- [Problem details] The answer must be every record below, reproduced exactly.

- [Record excerpts]
....................

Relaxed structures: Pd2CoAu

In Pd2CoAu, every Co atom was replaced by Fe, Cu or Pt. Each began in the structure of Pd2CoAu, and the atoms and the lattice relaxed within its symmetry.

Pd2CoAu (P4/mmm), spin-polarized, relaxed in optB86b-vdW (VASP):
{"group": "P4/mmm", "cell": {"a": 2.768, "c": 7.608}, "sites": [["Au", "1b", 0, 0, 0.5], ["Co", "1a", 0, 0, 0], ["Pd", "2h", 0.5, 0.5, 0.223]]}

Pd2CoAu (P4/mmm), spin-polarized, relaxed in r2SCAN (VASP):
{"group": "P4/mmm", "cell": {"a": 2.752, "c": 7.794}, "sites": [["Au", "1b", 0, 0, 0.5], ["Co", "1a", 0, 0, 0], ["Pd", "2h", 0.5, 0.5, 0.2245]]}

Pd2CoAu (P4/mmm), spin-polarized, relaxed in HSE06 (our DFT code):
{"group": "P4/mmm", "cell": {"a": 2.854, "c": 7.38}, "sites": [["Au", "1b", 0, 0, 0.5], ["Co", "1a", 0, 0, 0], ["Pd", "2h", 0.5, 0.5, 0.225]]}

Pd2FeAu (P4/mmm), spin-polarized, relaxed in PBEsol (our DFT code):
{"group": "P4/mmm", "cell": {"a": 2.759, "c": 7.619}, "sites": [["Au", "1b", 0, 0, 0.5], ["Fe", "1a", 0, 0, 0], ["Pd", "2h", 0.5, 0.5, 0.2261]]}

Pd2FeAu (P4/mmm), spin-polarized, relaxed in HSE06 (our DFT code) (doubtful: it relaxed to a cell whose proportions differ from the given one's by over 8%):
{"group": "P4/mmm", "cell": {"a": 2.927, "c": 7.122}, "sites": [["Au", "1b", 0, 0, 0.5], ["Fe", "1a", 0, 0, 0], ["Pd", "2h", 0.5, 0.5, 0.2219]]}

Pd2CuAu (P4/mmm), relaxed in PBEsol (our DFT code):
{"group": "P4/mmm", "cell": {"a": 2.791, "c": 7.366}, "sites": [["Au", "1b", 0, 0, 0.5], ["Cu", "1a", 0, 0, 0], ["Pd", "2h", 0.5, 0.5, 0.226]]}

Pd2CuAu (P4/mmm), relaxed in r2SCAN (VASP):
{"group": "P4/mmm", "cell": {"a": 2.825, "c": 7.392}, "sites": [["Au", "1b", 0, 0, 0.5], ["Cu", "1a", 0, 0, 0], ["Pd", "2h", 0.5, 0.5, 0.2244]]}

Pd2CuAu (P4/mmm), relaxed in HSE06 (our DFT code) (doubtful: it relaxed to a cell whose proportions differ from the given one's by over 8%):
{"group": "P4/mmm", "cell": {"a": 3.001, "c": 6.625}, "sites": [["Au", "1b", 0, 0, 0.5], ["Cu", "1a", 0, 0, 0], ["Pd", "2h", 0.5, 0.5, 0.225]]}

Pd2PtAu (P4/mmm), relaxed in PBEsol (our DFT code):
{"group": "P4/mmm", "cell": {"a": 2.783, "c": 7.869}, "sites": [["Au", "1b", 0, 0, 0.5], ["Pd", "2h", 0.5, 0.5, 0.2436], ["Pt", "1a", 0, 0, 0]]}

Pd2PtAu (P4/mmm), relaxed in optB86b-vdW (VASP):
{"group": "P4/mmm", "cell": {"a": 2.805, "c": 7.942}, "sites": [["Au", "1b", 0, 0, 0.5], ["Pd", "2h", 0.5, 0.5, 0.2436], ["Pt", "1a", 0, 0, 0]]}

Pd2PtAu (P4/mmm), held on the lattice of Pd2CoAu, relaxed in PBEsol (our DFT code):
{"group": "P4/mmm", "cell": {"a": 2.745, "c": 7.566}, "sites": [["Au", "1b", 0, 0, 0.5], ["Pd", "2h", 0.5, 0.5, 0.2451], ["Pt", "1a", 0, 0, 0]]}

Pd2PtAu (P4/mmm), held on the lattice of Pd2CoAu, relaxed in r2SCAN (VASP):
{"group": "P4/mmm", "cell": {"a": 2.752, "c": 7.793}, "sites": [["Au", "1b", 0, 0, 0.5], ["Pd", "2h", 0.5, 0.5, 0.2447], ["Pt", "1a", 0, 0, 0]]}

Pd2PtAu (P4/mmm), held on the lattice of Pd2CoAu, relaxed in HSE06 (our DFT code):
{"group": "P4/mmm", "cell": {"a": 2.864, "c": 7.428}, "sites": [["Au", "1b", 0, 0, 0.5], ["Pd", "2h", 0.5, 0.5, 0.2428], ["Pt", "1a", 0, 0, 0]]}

....................

- [Task answer]
Relaxed structures: Pd2CoAu

In Pd2CoAu, every Co atom was replaced by Fe, Cu or Pt. Each began in the structure of Pd2CoAu, and the atoms and the lattice relaxed within its symmetry.

Pd2CoAu (P4/mmm), spin-polarized, relaxed in optB86b-vdW (VASP):
{"group": "P4/mmm", "cell": {"a": 2.768, "c": 7.608}, "sites": [["Au", "1b", 0, 0, 0.5], ["Co", "1a", 0, 0, 0], ["Pd", "2h", 0.5, 0.5, 0.223]]}

Pd2CoAu (P4/mmm), spin-polarized, relaxed in r2SCAN (VASP):
{"group": "P4/mmm", "cell": {"a": 2.752, "c": 7.794}, "sites": [["Au", "1b", 0, 0, 0.5], ["Co", "1a", 0, 0, 0], ["Pd", "2h", 0.5, 0.5, 0.2245]]}

Pd2CoAu (P4/mmm), spin-polarized, relaxed in HSE06 (our DFT code):
{"group": "P4/mmm", "cell": {"a": 2.854, "c": 7.38}, "sites": [["Au", "1b", 0, 0, 0.5], ["Co", "1a", 0, 0, 0], ["Pd", "2h", 0.5, 0.5, 0.225]]}

Pd2FeAu (P4/mmm), spin-polarized, relaxed in PBEsol (our DFT code):
{"group": "P4/mmm", "cell": {"a": 2.759, "c": 7.619}, "sites": [["Au", "1b", 0, 0, 0.5], ["Fe", "1a", 0, 0, 0], ["Pd", "2h", 0.5, 0.5, 0.2261]]}

Pd2FeAu (P4/mmm), spin-polarized, relaxed in HSE06 (our DFT code) (doubtful: it relaxed to a cell whose proportions differ from the given one's by over 8%):
{"group": "P4/mmm", "cell": {"a": 2.927, "c": 7.122}, "sites": [["Au", "1b", 0, 0, 0.5], ["Fe", "1a", 0, 0, 0], ["Pd", "2h", 0.5, 0.5, 0.2219]]}

Pd2CuAu (P4/mmm), relaxed in PBEsol (our DFT code):
{"group": "P4/mmm", "cell": {"a": 2.791, "c": 7.366}, "sites": [["Au", "1b", 0, 0, 0.5], ["Cu", "1a", 0, 0, 0], ["Pd", "2h", 0.5, 0.5, 0.226]]}

Pd2CuAu (P4/mmm), relaxed in r2SCAN (VASP):
{"group": "P4/mmm", "cell": {"a": 2.825, "c": 7.392}, "sites": [["Au", "1b", 0, 0, 0.5], ["Cu", "1a", 0, 0, 0], ["Pd", "2h", 0.5, 0.5, 0.2244]]}

Pd2CuAu (P4/mmm), relaxed in HSE06 (our DFT code) (doubtful: it relaxed to a cell whose proportions differ from the given one's by over 8%):
{"group": "P4/mmm", "cell": {"a": 3.001, "c": 6.625}, "sites": [["Au", "1b", 0, 0, 0.5], ["Cu", "1a", 0, 0, 0], ["Pd", "2h", 0.5, 0.5, 0.225]]}

Pd2PtAu (P4/mmm), relaxed in PBEsol (our DFT code):
{"group": "P4/mmm", "cell": {"a": 2.783, "c": 7.869}, "sites": [["Au", "1b", 0, 0, 0.5], ["Pd", "2h", 0.5, 0.5, 0.2436], ["Pt", "1a", 0, 0, 0]]}

Pd2PtAu (P4/mmm), relaxed in optB86b-vdW (VASP):
{"group": "P4/mmm", "cell": {"a": 2.805, "c": 7.942}, "sites": [["Au", "1b", 0, 0, 0.5], ["Pd", "2h", 0.5, 0.5, 0.2436], ["Pt", "1a", 0, 0, 0]]}

Pd2PtAu (P4/mmm), held on the lattice of Pd2CoAu, relaxed in PBEsol (our DFT code):
{"group": "P4/mmm", "cell": {"a": 2.745, "c": 7.566}, "sites": [["Au", "1b", 0, 0, 0.5], ["Pd", "2h", 0.5, 0.5, 0.2451], ["Pt", "1a", 0, 0, 0]]}

Pd2PtAu (P4/mmm), held on the lattice of Pd2CoAu, relaxed in r2SCAN (VASP):
{"group": "P4/mmm", "cell": {"a": 2.752, "c": 7.793}, "sites": [["Au", "1b", 0, 0, 0.5], ["Pd", "2h", 0.5, 0.5, 0.2447], ["Pt", "1a", 0, 0, 0]]}

Pd2PtAu (P4/mmm), held on the lattice of Pd2CoAu, relaxed in HSE06 (our DFT code):
{"group": "P4/mmm", "cell": {"a": 2.864, "c": 7.428}, "sites": [["Au", "1b", 0, 0, 0.5], ["Pd", "2h", 0.5, 0.5, 0.2428], ["Pt", "1a", 0, 0, 0]]}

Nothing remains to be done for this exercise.